Abstract
Extreme precipitation can cause disasters such as floods, landslides and crop destruction. A further study on extreme precipitation is essential for enabling reliable projections of future changes. In this study, the trends and frequency distribution changes in extreme precipitation across different major river basins around the world during 1960–2011 were examined based on two of the latest observational data sets respectively collected from 110,000 and 26,592 global meteorological stations. The results showed that approximately a quarter of basins have experienced statistically significant increase in maximum consecutive one-day, three-day and five-day precipitation (RX1day, RX3day and RX5day, respectively). In particular, dramatic increases were found in the recent decade for the Syr Darya River basin (SDR) and Amu Darya River basin (ADR) in the Middle East, while a decrease in RX3day and RX5day were seen over the Amur River basin in East Asia. One third of basins showed remarkable changes in frequency distributions of the three indices, and in most cases the distributions shifted toward larger amounts of extreme precipitation. Relative to the subperiod of 1960–1984, wider range of the three indices over SDR and ADR were detected for 1985–2011, indicating intensification along with larger fluctuations of extreme precipitation. However, some basins have frequency distributions shifting toward smaller amounts of RX3day and RX5day, such as the Columbia River basin and the Yellow River basin. The study has potential to provide the most up-to-date and comprehensive global picture of extreme precipitation, which help guide wiser public policies in future to mitigate the effects of these changes across global river basins.
Highlights
Flood, landslide and soil erosion triggered by extreme precipitation are among the major hazards that pose threats to society and the environment [1,2,3,4,5,6,7]
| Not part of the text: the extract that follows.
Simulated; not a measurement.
{"formula": "BiIrO4", "space_group": "C2/c", "property": "magnetic moments under pressure", "method": {"name": "r²SCAN, from cells of slightly less and more volume with the shape and atoms relaxed, at 0 K", "program": "dft", "known_error": "In our tests of r²SCAN on three strongly magnetic metals, the net moment's fall with pressure was within 12% of the measured one in two of them, but three times too small in YFe₂, and in 29 crystals whose d ln m/d ln V was 1 or more, another meta-GGA found no magnetic order in half, and typically differed by a factor of two in the rest."}, "notes": ["The values leave out spin–orbit coupling.", "The remaining notes are on the crystal's structure and ground state.", "Without a U, r²SCAN can turn an insulating oxide or halide with moments into a metal.", "The magnetic orders were compared without spin–orbit coupling, which is strong on Ir, and can change which is lowest.", "r²SCAN can give a metal moments that are too large, or that the real one lacks, and can choose the wrong order."], "structure": {"cell": {"a": 11.894, "b": 4.845, "c": 5.355, "beta": 106.62}, "sites": [["Bi", "4e", 0, 0.2502, 0.25], ["Ir", "4c", 0.25, 0.25, 0], ["O", "8f", 0.0962, 0.4065, 0.9656], ["O", "8f", 0.1874, 0.05, 0.6735]], "relaxed_in": "r²SCAN", "starting_structure": "a calculated one from the Open Quantum Materials Database"}, "values": {"log_moment_slope_with_log_volume": 0.48, "hydrostatic_bulk_modulus_GPa": 96.0}, "ground_state": {"method": "r²SCAN", "program": "dft", "energy_above_hull_meV_per_atom": 7, "magnetic_order": "antiferromagnetic"}, "notes_on_the_results": {"notes": ["With 2% less and more volume (steps of 0.02 in ln V), and the shape and atoms relaxed, in the same magnetic order, the pressure changes by +2.19 and −1.64 GPa, which is a bulk modulus of 96.0 GPa. Each 1% of volume changes a by 0.29%, b by 0.04% and c by 0.50%, and the angles too.", "The integral of the spin density's size, which is 0.21 μB per atom, changes by −1.06% when squeezed and by +0.86% when stretched, so d ln m/d ln V is 0.48.", "The remaining notes are on the crystal's structure and ground state.", "Spin–orbit coupling takes the ground state's density of states at the Fermi level from 0.28 to 0.41 per eV per atom."]}, "run_times": {"this_property": ["r²SCAN relaxation in a fixed cell, 7 runs (24 atoms, 320 k-points, spin-polarised): from 67 s (2 steps) to 3.2 min (6 steps) on 16 vCPUs (AMD EPYC), summing to 16 min."]}}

Alexander et al (2006) examined global trends and probability distributions of extreme precipitation, showing that extreme precipitation has increased on the whole for the 20th century, but the probability distribution of maximum one-day precipitation (RX1day) does not exhibit remarkable changes [11]
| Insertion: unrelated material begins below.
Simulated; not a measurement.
{"material": "amorphous SiO₂/largely crystalline HfO₂ with an oxide layer of 50% Mg and 50% Nb", "family": "dipole layers between amorphous silica and largely crystalline hafnia", "design": {"dopant": "Nb", "codopant": "Mg", "share": 50}, "added_cations_1e14_per_cm2": {"Mg": 3.63, "Nb": 3.63}, "method": "Learned potentials made this structure. NEP89 quenched the two films, and PET-MAD relaxed them, and then, with every mass set to 25 u, melted the middle of the stack at 5000 K, held it at 3200 K for 4.5 ps, cooled it to 1400 K in 9 ps and then to 100 K, and relaxed it. r²SCAN at 500 eV (PAW, Γ point, dipole correction) then relaxed it for up to 12 steps, towards 0.12 eV/Å. Atoms tagged 0 stayed where the potentials put them, and those tagged 2 moved as one body. The undoped stacks' and crystalline oxides' values were calculated beforehand in the DFT code, with the same PAW files. A threshold shift is the vacuum step of a blank, which is the same stack with a layer of HfO₂, less this stack's.", "check_against_measurements": "This method missed its check: for six elements, differences between mean shifts were 0.32 V off, where 0.25 was allowed and predicting no change gives 0.44. That supports a large change's direction, and not its size. The other quantities are unchecked. No measured shift was compared for Nb.", "limits": "There is no silicon channel, gate metal or fixed charge, and the layer was put at the interface by hand. The potentials have no explicit long-range electrostatics. PET-MAD's energies favour large dipoles more than r²SCAN's do, so it probably exaggerates differences between layers. The slab's free faces can set its gap. The melt's height is fixed by an assumed volume for each oxide, which the added thickness mostly repeats.", "note": "This is one small glass. Its step scatters from glass to glass by 0.6 to 1.2 V, depending on the layer, so only the mean of many is a prediction. A state's shares are as the DFT code divides it among the atoms, and another division would give other shares.", "zero_of_the_shifts": "The blank only adds HfO₂ to HfO₂, which should shift nothing, yet its vacuum step lies 0.26 ± 0.05 V from that of the stack with no layer, for an unknown cause. So the zero of these shifts is unsure by about that much, and those from the blank were mostly more negative than the measured ones. This layer's mean shift is negative from the blank and positive from the stack with no layer, so the calculation doesn't show which way it moves a threshold.", "threshold_shift_of_all_cells_V": {"mean": -0.062, "standard_error": 0.082, "cells": 128, "mean_from_the_stack_with_no_layer": 0.203}, "r2SCAN": {"vacuum_step_hafnia_less_silica_eV": -1.79, "slab_gap_eV": 2.516, "highest_filled_state_shares": {"Si": 0.04, "O": 0.95, "Hf": 0.0, "Mg": 0.01, "Nb": 0.0}, "lowest_empty_state_shares": {"Si": 0.0, "O": 0.33, "Hf": 0.04, "Mg": 0.0, "Nb": 0.62}, "threshold_shift_V": 0.282, "largest_force_left_eV_per_angstrom": 0.086, "dopants": {"Mg": {"effective_coordination_number": 4.05, "oxygen_bond_angstrom": 2.021, "share_of_its_oxygens_on_Si": 0.65, "share_of_its_oxygens_on_Hf": 0.47}, "Nb": {"effective_coordination_number": 4.23, "oxygen_bond_angstrom": 1.885, "share_of_its_oxygens_on_Si": 0.12, "share_of_its_oxygens_on_Hf": 0.69}}, "Si_O_Si_bridges": 43, "oxygens_on_one_Si": 10, "O_O_bonds": 0}, "structure_from_the_learned_potentials": {"cell_angstrom": [10.5, 10.5, 29.0], "elements": "Si O O O O O O Si O Si O O Si O Si Si O O O O O O O Si O Si Si Si O Si O O Si O Si O O O Si Si O O O O O O Si Si O O O O O O Si Si O O O O O Si Si O O O O Si O Si O Si O Hf Hf O Hf Hf Hf O O Hf Hf O O Hf Hf O Hf O O O O O O O Hf O Hf Hf O O O Hf O O O O O O Hf O O Hf O O O Hf O O O Hf O O O Hf O Hf O O O O O O O Hf Hf O Hf Hf O O O O O O O Mg O O O O Mg Nb O Nb O O O O Nb Nb Mg O Mg O", "tags": "0001010101010001011001101010100111000001011010011110001100101100101111101222212122212212112121222111122122112211111112222221122111212121122121111111111111111111111111", "positions_angstrom": [[4.192, 7.309, 6.245], [10.113, 2.678, 6.921], [5.676, 0.878, 5.123], [3.865, 5.805, 12.724], [7.445, 2.252, 6.628], [1.336, 9.418, 12.665], [2.158, 2.069, 6.399], [3.767, 8.934, 10.839], [2.629, 6.923, 6.017], [3.155, 2.768, 13.731], [1.363, 6.406, 8.345], [2.483, 8.104, 10.25], [7.486, 5.762, 8.579], [6.693, 7.176, 8.466], [5.198, 10.013, 5.942], [9.042, 0.203, 9.606], [8.448, 8.192, 6.378], [7.558, 5.269, 10.098], [8.963, 5.538, 12.236], [10.499, 6.681, 5.978], [5.989, 3.708, 5.255], [1.51, 1.97, 10.953], [1.043, 6.179, 12.893], [3.377, 1.341, 7.195], [9.504, 7.941, 12.802], [1.363, 6.176, 6.718], [7.194, 0.607, 12.107], [5.959, 2.256, 6.005], [5.853, 0.799, 11.2], [1.162, 3.162, 7.081], [6.44, 9.789, 6.963], [6.474, 4.353, 12.404], [1.55, 6.767, 9.897], [0.084, 6.966, 10.576], [8.837, 1.728, 7.226], [5.156, 6.067, 5.885], [8.263, 9.516, 8.781], [6.666, 4.734, 7.625], [5.213, 7.354, 9.083], [2.332, 5.313, 12.32], [4.788, 8.552, 5.339], [3.626, 7.037, 15.86], [4.832, 6.304, 10.283], [4.737, 2.256, 7.105], [3.924, 2.559, 10.279], [1.644, 3.34, 8.637], [6.424, 5.077, 6.031], [4.362, 1.384, 11.294], [7.234, 9.941, 13.259], [0.054, 10.305, 9.692], [2.233, 3.85, 12.97], [8.926, 6.031, 7.896], [8.643, 1.626, 8.833], [3.774, 10.405, 6.611], [2.697, 0.818, 15.778], [7.428, 5.369, 11.708], [4.245, 7.67, 7.842], [7.83, 5.786, 5.53], [5.058, 8.782, 9.891], [1.404, 4.589, 6.394], [5.127, 8.555, 17.646], [10.158, 6.627, 12.099], [8.938, 6.659, 6.385], [8.978, 0.225, 6.613], [4.162, 3.44, 14.801], [2.813, 1.052, 8.692], [2.206, 5.492, 10.709], [2.362, 2.306, 9.679], [4.174, 1.928, 12.802], [4.96, 6.667, 11.884], [6.59, 6.83, 12.14], [8.029, 9.513, 7.171], [5.611, 0.345, 18.899], [9.454, 1.56, 23.45], [4.206, 9.393, 22.349], [0.707, 7.954, 23.874], [5.955, 1.558, 23.451], [5.766, 6.707, 16.622], [9.454, 6.809, 23.449], [5.98, 7.622, 14.851], [2.456, 8.277, 22.057], [7.704, 9.396, 22.353], [2.455, 6.806, 23.446], [4.012, 9.383, 20.292], [0.701, 5.514, 23.816], [0.705, 4.143, 22.348], [0.762, 4.843, 18.249], [7.7, 5.516, 23.823], [4.185, 3.745, 16.863], [0.785, 8.614, 20.302], [7.706, 2.708, 23.876], [9.869, 0.244, 14.201], [5.955, 3.029, 22.061], [1.322, 8.538, 15.378], [7.706, 7.958, 23.877], [4.204, 7.955, 23.875], [7.703, 4.146, 22.351], [9.862, 8.928, 18.043], [9.488, 7.951, 19.809], [6.077, 2.114, 19.909], [9.031, 0.897, 16.723], [2.455, 3.026, 22.056], [4.203, 2.705, 23.875], [5.768, 8.822, 19.543], [7.7, 0.267, 23.825], [9.443, 0.307, 21.866], [4.564, 3.701, 20.2], [7.485, 7.84, 17.368], [0.707, 2.705, 23.874], [2.45, 0.302, 21.864], [2.667, 7.883, 19.874], [6.939, 5.619, 18.175], [4.461, 5.461, 17.873], [7.57, 4.011, 17.007], [0.554, 6.306, 16.58], [5.901, 4.776, 15.874], [7.585, 2.796, 15.437], [0.705, 9.393, 22.349], [9.453, 8.281, 22.061], [5.95, 0.306, 21.865], [0.701, 0.264, 23.818], [4.205, 4.144, 22.348], [2.451, 5.552, 21.864], [7.883, 1.453, 19.813], [5.918, 3.003, 17.996], [5.955, 6.806, 23.45], [5.949, 5.555, 21.863], [5.615, 5.271, 19.597], [0.042, 1.288, 19.168], [2.034, 6.414, 18.645], [4.205, 0.264, 23.821], [8.445, 5.593, 15.975], [5.956, 8.28, 22.062], [4.725, 7.059, 19.91], [9.442, 5.556, 21.864], [8.011, 0.92, 14.821], [9.321, 2.823, 19.811], [9.454, 3.031, 22.061], [2.455, 1.557, 23.448], [5.086, 10.458, 16.985], [4.204, 5.513, 23.82], [9.402, 3.688, 17.974], [9.639, 6.385, 18.69], [0.507, 4.049, 20.104], [4.305, 8.193, 12.255], [2.224, 1.689, 14.512], [7.345, 1.87, 13.126], [1.226, 0.11, 11.1], [3.756, 1.576, 16.804], [3.415, 10.479, 11.148], [3.654, 10.028, 15.422], [7.457, 3.927, 20.219], [6.231, 3.511, 14.089], [9.052, 7.144, 16.727], [2.226, 3.923, 17.296], [10.364, 0.244, 17.694], [7.699, 8.809, 20.201], [1.364, 0.472, 16.598], [6.548, 0.133, 15.843], [8.415, 0.354, 11.108], [0.137, 9.113, 13.972], [2.084, 7.465, 16.788], [4.229, 8.377, 14.403], [9.105, 8.266, 15.224], [7.53, 8.073, 13.716], [2.424, 8.812, 18.056]]}, "structure_after_r2SCAN": {"cell_angstrom": [10.5, 10.5, 29.0], "elements": "Si O O O O O O Si O Si O O Si O Si Si O O O O O O O Si O Si Si Si O Si O O Si O Si O O O Si Si O O O O O O Si Si O O O O O O Si Si O O O O O Si Si O O O O Si O Si O Si O Hf Hf O Hf Hf Hf O O Hf Hf O O Hf Hf O Hf O O O O O O O Hf O Hf Hf O O O Hf O O O O O O Hf O O Hf O O O Hf O O O Hf O O O Hf O Hf O O O O O O O Hf Hf O Hf Hf O O O O O O O Mg O O O O Mg Nb O Nb O O O O Nb Nb Mg O Mg O", "tags": "0001010101010001011001101010100111000001011010011110001100101100101111101222212122212212112121222111122122112211111112222221122111212121122121111111111111111111111111", "positions_angstrom": [[4.192, 7.309, 6.245], [10.113, 2.678, 6.921], [5.676, 0.878, 5.123], [3.81, 5.784, 12.714], [7.445, 2.252, 6.628], [1.279, 9.436, 12.779], [2.158, 2.069, 6.399], [3.729, 8.92, 10.824], [2.629, 6.923, 6.017], [3.027, 2.74, 13.695], [1.363, 6.406, 8.345], [2.435, 8.102, 10.254], [7.486, 5.762, 8.579], [6.693, 7.176, 8.466], [5.198, 10.013, 5.942], [9.015, 0.207, 9.627], [8.448, 8.192, 6.378], [7.545, 5.273, 10.102], [8.924, 5.525, 12.246], [10.499, 6.681, 5.978], [5.989, 3.708, 5.255], [1.492, 1.96, 10.952], [0.998, 6.185, 12.885], [3.377, 1.341, 7.195], [9.442, 7.939, 12.779], [1.363, 6.176, 6.718], [7.119, 0.613, 12.098], [5.959, 2.256, 6.005], [5.784, 0.792, 11.19], [1.162, 3.162, 7.081], [6.44, 9.789, 6.963], [6.416, 4.342, 12.39], [1.512, 6.765, 9.895], [0.04, 6.951, 10.566], [8.837, 1.728, 7.226], [5.156, 6.067, 5.885], [8.263, 9.516, 8.781], [6.666, 4.734, 7.625], [5.213, 7.354, 9.083], [2.275, 5.307, 12.304], [4.788, 8.552, 5.339], [3.42, 6.992, 15.8], [4.812, 6.297, 10.271], [4.737, 2.256, 7.105], [3.886, 2.567, 10.296], [1.644, 3.34, 8.637], [6.424, 5.077, 6.031], [4.298, 1.37, 11.296], [7.136, 9.939, 13.243], [0.02, 10.297, 9.781], [2.141, 3.835, 12.919], [8.926, 6.031, 7.896], [8.643, 1.626, 8.833], [3.774, 10.405, 6.611], [2.533, 0.8, 15.737], [7.393, 5.353, 11.71], [4.245, 7.67, 7.842], [7.83, 5.786, 5.53], [5.032, 8.778, 9.893], [1.404, 4.589, 6.394], [4.947, 8.519, 17.61], [10.109, 6.623, 12.091], [8.938, 6.659, 6.385], [8.978, 0.225, 6.613], [3.999, 3.427, 14.78], [2.813, 1.052, 8.692], [2.167, 5.489, 10.698], [2.343, 2.298, 9.678], [4.085, 1.899, 12.808], [4.913, 6.638, 11.876], [6.541, 6.808, 12.144], [8.029, 9.513, 7.171], [5.399, 0.313, 18.856], [9.218, 1.535, 23.424], [3.97, 9.368, 22.322], [0.471, 7.929, 23.847], [5.719, 1.533, 23.424], [5.603, 6.686, 16.594], [9.218, 6.784, 23.422], [5.808, 7.608, 14.827], [2.22, 8.252, 22.03], [7.468, 9.371, 22.326], [2.219, 6.781, 23.42], [3.779, 9.358, 20.264], [0.466, 5.489, 23.789], [0.469, 4.118, 22.321], [0.547, 4.807, 18.235], [7.464, 5.491, 23.796], [3.987, 3.732, 16.833], [0.556, 8.589, 20.276], [7.47, 2.683, 23.85], [9.733, 0.262, 14.212], [5.719, 3.004, 22.034], [1.068, 8.515, 15.474], [7.47, 7.932, 23.85], [3.968, 7.93, 23.848], [7.467, 4.121, 22.324], [9.674, 8.916, 18.003], [9.258, 7.95, 19.765], [5.854, 2.077, 19.882], [8.875, 0.896, 16.724], [2.219, 3.001, 22.029], [3.967, 2.68, 23.848], [5.537, 8.798, 19.516], [7.464, 0.242, 23.798], [9.207, 0.282, 21.839], [4.325, 3.68, 20.186], [7.325, 7.807, 17.379], [0.471, 2.68, 23.848], [2.214, 0.277, 21.838], [2.442, 7.85, 19.866], [6.722, 5.608, 18.17], [4.252, 5.459, 17.832], [7.366, 4.009, 17.001], [0.342, 6.239, 16.571], [5.706, 4.747, 15.864], [7.374, 2.755, 15.466], [0.469, 9.368, 22.322], [9.218, 8.256, 22.034], [5.714, 0.281, 21.838], [0.466, 0.239, 23.791], [3.969, 4.119, 22.321], [2.216, 5.527, 21.837], [7.652, 1.428, 19.801], [5.706, 3.02, 18.003], [5.719, 6.781, 23.423], [5.713, 5.53, 21.836], [5.384, 5.237, 19.566], [-0.173, 1.256, 19.168], [1.807, 6.366, 18.66], [3.969, 0.238, 23.794], [8.193, 5.616, 15.965], [5.72, 8.254, 22.035], [4.504, 7.034, 19.879], [9.206, 5.531, 21.837], [7.854, 0.901, 14.831], [9.098, 2.797, 19.802], [9.218, 3.005, 22.034], [2.219, 1.532, 23.421], [4.903, 10.415, 16.938], [3.968, 5.488, 23.793], [9.185, 3.664, 17.966], [9.441, 6.374, 18.683], [0.284, 4.01, 20.094], [4.252, 8.163, 12.235], [2.078, 1.665, 14.458], [7.242, 1.873, 13.125], [1.182, 0.117, 11.188], [3.599, 1.56, 16.751], [3.361, 10.456, 11.161], [3.465, 9.989, 15.388], [7.241, 3.904, 20.201], [6.094, 3.501, 14.073], [8.888, 7.151, 16.69], [2.022, 3.91, 17.268], [10.209, 0.229, 17.678], [7.46, 8.789, 20.18], [1.214, 0.483, 16.588], [6.391, 0.075, 15.834], [8.343, 0.378, 11.106], [-0.014, 9.124, 13.996], [1.9, 7.392, 16.783], [4.045, 8.334, 14.361], [8.889, 8.272, 15.176], [7.381, 8.064, 13.702], [2.253, 8.746, 18.034]]}, "run_times": ["melt and quench of 2 cells with the learned potential PET-MAD, 64 runs (166 atoms): 3,460 to 5,289 s each on 4 vCPUs (AMD EPYC).", "r²SCAN relaxation, 128 runs (166 atoms): 103 to 1,461 s each on 16 vCPUs (AMD EPYC, Intel Xeon).", "HSE06 single point, 4 runs (166 atoms): 423 to 511 s each on 16 vCPUs (AMD EPYC)."]}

We show remarkable changes in the frequency distributions of extreme precipitation over some basins, such as the RX1day, RX3day and RX5day over basin #1, the RX1day and RX5day over basin #5 and the RX3day and RX5day over basin #14, all of which shift toward larger amount suggesting intensified extreme precipitation at local scales
Summary
Landslide and soil erosion triggered by extreme precipitation are among the major hazards that pose threats to society and the environment [1,2,3,4,5,6,7]. The understanding of extreme precipitation features is beneficial for the forecasting and management of these hazards. Extreme precipitation is becoming substantially more intense and unpredictable, with larger fluctuations than the past largely due to climate change, and it always displays high spatiotemporal heterogeneity [8,9,10,11]. Exploring extreme precipitation behaviors across various regions enables a comprehensive understanding of how it changes in space and time under the changing environment [12,13]. A variety of literatures have revealed extreme precipitation changes at different spatial scales. Alexander et al (2006) examined global trends and probability distributions of extreme precipitation, showing that extreme precipitation has increased on the whole for the 20th century, but the probability distribution of maximum one-day precipitation (RX1day) does not exhibit remarkable changes [11]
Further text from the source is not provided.